Welcome to the ESSR!

March 23, 2018

Whether by accident or on purpose, you’ve stumbled across the blog of a brand new Erasmus + grant project called the Experience of State Socialism Reimagined (ESSR). Welcome!

This project is the work of five contributing partners: the Institute for the Study of Totalitarian Regimes in Prague, Czech Republic; the Sofia Platform in Sofia, Bulgaria; Haggadah in Sarajevo, Bosnia; the Innovative Teaching Group from Slovakia and the Creative Teaching Group out of Prague as our associated partners. Together, we’re working to find historical sources that can be used in intercultural education. While we focus on teaching about state socialism and the communist regimes in Central and Eastern Europe, we hope that our methods will be applicable to finding material for other periods and regions. This blog will serve as a record of our progress, and then later a roadmap for ourselves and for anyone else who hopes to do the same thing.

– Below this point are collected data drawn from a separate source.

## AsTe3 (space group Cmmm)
r2SCAN+rVV10 results
electron occupation of the 4s subshell per arsenic atom: 1.9
centre of gravity of the occupied As 4s states with respect to the Fermi energy: -10.74 eV
electron occupation of the 4p subshell per arsenic atom: 3.2
centre of gravity of the occupied As 4p states with respect to the Fermi energy: -3.49 eV
electron occupation of the 5s subshell per tellurium atom: 1.9
centre of gravity of the occupied Te 5s states with respect to the Fermi energy: -11.68 eV

## rhombohedral MnCrTi(PO4)3 (space group R3c)
r2SCAN+U results
electron occupation of the 3p subshell per phosphorus atom: 1.0
band center ε_3p − E_VBM of occupied P states: -6.02 eV
electron occupation of the 2p subshell per oxygen atom: 5.0
band center ε_2p − E_VBM of occupied O states: -3.80 eV

## Mg2CoN2 (space group C2/m)
DFT (r2SCAN) results
electron occupation of the 3d subshell per cobalt atom: 7.4
band center ε_3d − E_VBM of occupied Co states: -2.48 eV
electron occupation of the 2p subshell per nitrogen atom: 4.8
band center ε_2p − E_VBM of occupied N states: -3.37 eV

## La7Co2Ga2 (space group Cmmm)
DFT (r2SCAN) results
electron occupation of the 4s subshell per gallium atom: 1.2
centre of gravity of the occupied Ga 4s states with respect to the Fermi energy: -5.97 eV
electron occupation of the 4p subshell per gallium atom: 2.2
centre of gravity of the occupied Ga 4p states with respect to the Fermi energy: -1.50 eV

## orthorhombic Y2ZnAs (space group Amm2)
DFT (r2SCAN) results
electron occupation of the 4p subshell per arsenic atom: 4.0
centre of gravity of the occupied As 4p states with respect to the Fermi energy: -3.48 eV

## monoclinic NaFe(SO4)F·2H2O (space group P2_1/m)
r2SCAN+U results
electron occupation of the 3d subshell per iron atom: 6.2
band center ε_3d − E_VBM of occupied Fe states: -3.18 eV
electron occupation of the 1s subshell per hydrogen atom: 0.4
band center ε_1s − E_VBM of occupied H states: -9.11 eV
electron occupation of the 3p subshell per sulfur atom: 1.2
band center ε_3p − E_VBM of occupied S states: -7.76 eV

## cubic double perovskite Sr2CrReO6
r2SCAN+U results
electron occupation of the 3d subshell per chromium atom: 4.1
centre of gravity of the occupied Cr 3d states with respect to the Fermi energy: -3.87 eV
electron occupation of the 5d subshell per rhenium atom: 4.4
centre of gravity of the occupied Re 5d states with respect to the Fermi energy: -5.33 eV
electron occupation of the 2p subshell per oxygen atom: 5.1
centre of gravity of the occupied O 2p states with respect to the Fermi energy: -4.95 eV

## rhombohedral Ba2CuAu6Ge (space group R-3m)
DFT (r2SCAN) results
electron occupation of the 5p subshell per barium atom: 6.0
centre of gravity of the occupied Ba 5p states with respect to the Fermi energy: -14.27 eV
electron occupation of the 3d subshell per copper atom: 9.8
centre of gravity of the occupied Cu 3d states with respect to the Fermi energy: -2.85 eV
electron occupation of the 5d subshell per gold atom: 9.8
centre of gravity of the occupied Au 5d states with respect to the Fermi energy: -4.69 eV

## orthorhombic La3Ge5 (space group Fdd2)
DFT (r2SCAN) results
electron occupation of the 4p subshell per germanium atom: 2.7
centre of gravity of the occupied Ge 4p states with respect to the Fermi energy: -2.75 eV

## Ce3PdPt2Sn3 (space group P-62m)
DFT (r2SCAN) results
electron occupation of the 5d subshell per cerium atom: 2.2
centre of gravity of the occupied Ce 5d states with respect to the Fermi energy: -2.86 eV
electron occupation of the 4f subshell per cerium atom: 1.2
centre of gravity of the occupied Ce 4f states with respect to the Fermi energy: -0.35 eV
electron occupation of the 4d subshell per palladium atom: 9.2
centre of gravity of the occupied Pd 4d states with respect to the Fermi energy: -3.79 eV

## triclinic P2N7H12Cl (space group P-1)
r2SCAN+rVV10 results
electron occupation of the 3p subshell per phosphorus atom: 1.5
band center ε_3p − E_VBM of occupied P states: -6.19 eV
electron occupation of the 2p subshell per nitrogen atom: 4.4
band center ε_2p − E_VBM of occupied N states: -4.14 eV
electron occupation of the 1s subshell per hydrogen atom: 0.5
band center ε_1s − E_VBM of occupied H states: -6.68 eV

## tetragonal Ba2Pd4ZnAs3 (space group P-4m2)
DFT (r2SCAN) results
electron occupation of the 4s subshell per arsenic atom: 1.7
centre of gravity of the occupied As 4s states with respect to the Fermi energy: -11.15 eV
electron occupation of the 4p subshell per arsenic atom: 4.0
centre of gravity of the occupied As 4p states with respect to the Fermi energy: -3.25 eV

## orthorhombic ScTa2C3 (space group Immm)
DFT (r2SCAN) results
electron occupation of the 3d subshell per scandium atom: 1.9
electron occupation of the 5d subshell per tantalum atom: 3.6
electron occupation of the 2p subshell per carbon atom: 3.4
centre of gravity of the occupied C 2p states with respect to the Fermi energy: -3.86 eV

## BiCuPdTe3 (space group P212121)
r2SCAN+rVV10 results
electron occupation of the 4d subshell per palladium atom: 9.3
band center ε_4d − E_VBM of occupied Pd states: -3.09 eV
electron occupation of the 5s subshell per tellurium atom: 1.8
band center ε_5s − E_VBM of occupied Te states: -11.34 eV
electron occupation of the 5p subshell per tellurium atom: 4.3
band center ε_5p − E_VBM of occupied Te states: -2.95 eV

## trigonal CdPtSbO6 (space group P-31c)
DFT (r2SCAN) results
electron occupation of the 4d subshell per cadmium atom: 9.9
centre of gravity of the occupied Cd 4d states with respect to the Fermi energy: -6.45 eV
electron occupation of the 5d subshell per platinum atom: 7.4
centre of gravity of the occupied Pt 5d states with respect to the Fermi energy: -4.21 eV
electron occupation of the 5s subshell per antimony atom: 0.7
centre of gravity of the occupied Sb 5s states with respect to the Fermi energy: -8.11 eV

## rhombohedral GdOF
DFT (r2SCAN) results
electron occupation of the 5d subshell per gadolinium atom: 1.1
band center ε_5d − E_VBM of occupied Gd states: -2.49 eV
electron occupation of the 4f subshell per gadolinium atom: 7.1
band center ε_4f − E_VBM of occupied Gd states: -1.96 eV
electron occupation of the 2p subshell per oxygen atom: 4.9
band center ε_2p − E_VBM of occupied O states: -1.19 eV

## cubic LiCe(BH4)3Cl (space group I-43m)
DFT (r2SCAN) results
electron occupation of the 5d subshell per cerium atom: 1.6
electron occupation of the 4f subshell per cerium atom: 1.2
band center ε_4f − E_VBM of occupied Ce states: -0.34 eV
electron occupation of the 2p subshell per boron atom: 2.7
band center ε_2p − E_VBM of occupied B states: -3.63 eV
electron occupation of the 1s subshell per hydrogen atom: 0.9

## rhombohedral CsRb3K4Br8 (space group R-3m)
r2SCAN+rVV10 results
electron occupation of the 5p subshell per cesium atom: 6.0
band center ε_5p − E_VBM of occupied Cs states: -6.19 eV
electron occupation of the 4p subshell per rubidium atom: 6.0
band center ε_4p − E_VBM of occupied Rb states: -8.83 eV
electron occupation of the 3p subshell per potassium atom: 6.0
band center ε_3p − E_VBM of occupied K states: -11.45 eV

## tetragonal La2Pt4In3Ge (space group P-4m2)
DFT (r2SCAN) results
electron occupation of the 5d subshell per lanthanum atom: 1.9
centre of gravity of the occupied La 5d states with respect to the Fermi energy: -2.53 eV
electron occupation of the 4f subshell per lanthanum atom: 0.2
centre of gravity of the occupied La 4f states with respect to the Fermi energy: -1.84 eV
electron occupation of the 5d subshell per platinum atom: 9.0
centre of gravity of the occupied Pt 5d states with respect to the Fermi energy: -3.30 eV

## monoclinic BaVS3 (space group Cc)
DFT (r2SCAN) results
electron occupation of the 5p subshell per barium atom: 6.0
band center ε_5p − E_VBM of occupied Ba states: -13.00 eV
electron occupation of the 3d subshell per vanadium atom: 3.7
band center ε_3d − E_VBM of occupied V states: -2.57 eV
electron occupation of the 3p subshell per sulfur atom: 4.8
band center ε_3p − E_VBM of occupied S states: -2.82 eV

## C10H10ClN3O2S (space group P-1)
r2SCAN+rVV10 results
electron occupation of the 2p subshell per nitrogen atom: 2.9
band center ε_2p − E_VBM of occupied N states: -5.55 eV
electron occupation of the 3p subshell per sulfur atom: 3.8
band center ε_3p − E_VBM of occupied S states: -3.15 eV
electron occupation of the 3p subshell per chlorine atom: 5.2
band center ε_3p − E_VBM of occupied Cl states: -2.81 eV

## triclinic AlC3N3Cl6 (space group P-1)
r2SCAN+rVV10 results
electron occupation of the 3p subshell per aluminum atom: 0.9
band center ε_3p − E_VBM of occupied Al states: -2.57 eV
electron occupation of the 2p subshell per carbon atom: 1.9
band center ε_2p − E_VBM of occupied C states: -6.31 eV
electron occupation of the 2p subshell per nitrogen atom: 3.7
band center ε_2p − E_VBM of occupied N states: -4.57 eV

## triclinic Cr4OF11 (space group P1)
r2SCAN+U results
electron occupation of the 3d subshell per chromium atom: 3.8
band center ε_3d − E_VBM of occupied Cr states: -2.86 eV
electron occupation of the 2p subshell per oxygen atom: 4.6
band center ε_2p − E_VBM of occupied O states: -3.30 eV
electron occupation of the 2p subshell per fluorine atom: 5.6
band center ε_2p − E_VBM of occupied F states: -4.37 eV

## monoclinic BaPdSn (space group P2_1/c)
DFT (r2SCAN) results
electron occupation of the 5p subshell per barium atom: 6.0
centre of gravity of the occupied Ba 5p states with respect to the Fermi energy: -13.95 eV
electron occupation of the 4d subshell per palladium atom: 9.5
centre of gravity of the occupied Pd 4d states with respect to the Fermi energy: -3.08 eV
electron occupation of the 5s subshell per tin atom: 1.6
centre of gravity of the occupied Sn 5s states with respect to the Fermi energy: -7.28 eV

## orthorhombic RhPdGe2 (space group Pmn2_1)
DFT (r2SCAN) results
electron occupation of the 4p subshell per germanium atom: 2.6
centre of gravity of the occupied Ge 4p states with respect to the Fermi energy: -3.87 eV

## triclinic C14H12Cl2OS (space group P1)
r2SCAN+rVV10 results
electron occupation of the 2p subshell per carbon atom: 2.8
band center ε_2p − E_VBM of occupied C states: -4.49 eV
electron occupation of the 1s subshell per hydrogen atom: 0.7
band center ε_1s − E_VBM of occupied H states: -5.45 eV
electron occupation of the 2p subshell per oxygen atom: 4.8
band center ε_2p − E_VBM of occupied O states: -2.77 eV

## monoclinic LaPd3Ga9 (space group C2/m)
DFT (r2SCAN) results
electron occupation of the 4s subshell per gallium atom: 1.1
centre of gravity of the occupied Ga 4s states with respect to the Fermi energy: -6.50 eV
electron occupation of the 4p subshell per gallium atom: 2.0
centre of gravity of the occupied Ga 4p states with respect to the Fermi energy: -4.19 eV

## orthorhombic Tm2NiSn6 (space group Cmmm)
DFT (r2SCAN) results
electron occupation of the 5p subshell per tin atom: 2.7
centre of gravity of the occupied Sn 5p states with respect to the Fermi energy: -3.16 eV

## monoclinic TiNbIn (space group C2/m)
DFT (r2SCAN) results
electron occupation of the 3d subshell per titanium atom: 2.8
centre of gravity of the occupied Ti 3d states with respect to the Fermi energy: -1.17 eV
electron occupation of the 4d subshell per niobium atom: 4.4
centre of gravity of the occupied Nb 4d states with respect to the Fermi energy: -1.48 eV
electron occupation of the 5s subshell per indium atom: 1.1
centre of gravity of the occupied In 5s states with respect to the Fermi energy: -5.84 eV

## trigonal CaAlSi2 (space group P-3m1)
DFT (r2SCAN) results
electron occupation of the 3p subshell per aluminum atom: 2.0
centre of gravity of the occupied Al 3p states with respect to the Fermi energy: -4.65 eV
electron occupation of the 3p subshell per silicon atom: 3.4
centre of gravity of the occupied Si 3p states with respect to the Fermi energy: -3.12 eV

## Mg3MnCo2 (space group Fd-3m)
DFT (r2SCAN) results
electron occupation of the 3d subshell per manganese atom: 5.8
centre of gravity of the occupied Mn 3d states with respect to the Fermi energy: -2.62 eV
electron occupation of the 3d subshell per cobalt atom: 8.0
centre of gravity of the occupied Co 3d states with respect to the Fermi energy: -2.12 eV

## MoRh4Pt3 (space group I4/mmm)
DFT (r2SCAN) results
electron occupation of the 4d subshell per molybdenum atom: 5.0
centre of gravity of the occupied Mo 4d states with respect to the Fermi energy: -3.67 eV
electron occupation of the 4d subshell per rhodium atom: 8.2
centre of gravity of the occupied Rh 4d states with respect to the Fermi energy: -3.05 eV
electron occupation of the 5d subshell per platinum atom: 8.8
centre of gravity of the occupied Pt 5d states with respect to the Fermi energy: -3.96 eV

The original idea for the ESSR was born out of an earlier project from the Institute for the Study of Totalitarian Regimes, which resulted in an online educational environment called Socialism Realised: Life in Communist Czechoslovakia, 1948-89. However, an ideal version of a resource like this would take the experiences of other former Eastern bloc nations into account. Through the ESSR, this group of partners is going to work together to build a process for finding educational material that can both speak to the experience of specific countries and also fulfill universal educational goals’ if such goals exist.

We’ll be wrestling with numerous big questions throughout this process: how can we build intercultural dialogue through education, specifically history education? How, and to what extent, can we use a process of cultural translation in order to create historical sources that work universally? What kind of historical sources work in which contexts?

As we go through a process of finding these sources, piloting them in schools in each partner country, and then putting them together into concrete lesson plans, this blog will be a way for us to reflect on and record the experience. At the end of the process, it will have captured both our successes and our failures, and thus will essentially function as a manual for anyone attempting to do similar work.

We at the ESSR team are excited to start working. We just had our kick-off meeting in February of 2018, and we will have gotten our teaching materials together and translated into four languages by the fall of 2019. We’re thrilled to have you follow along on what will surely be a fascinating and illuminating experience.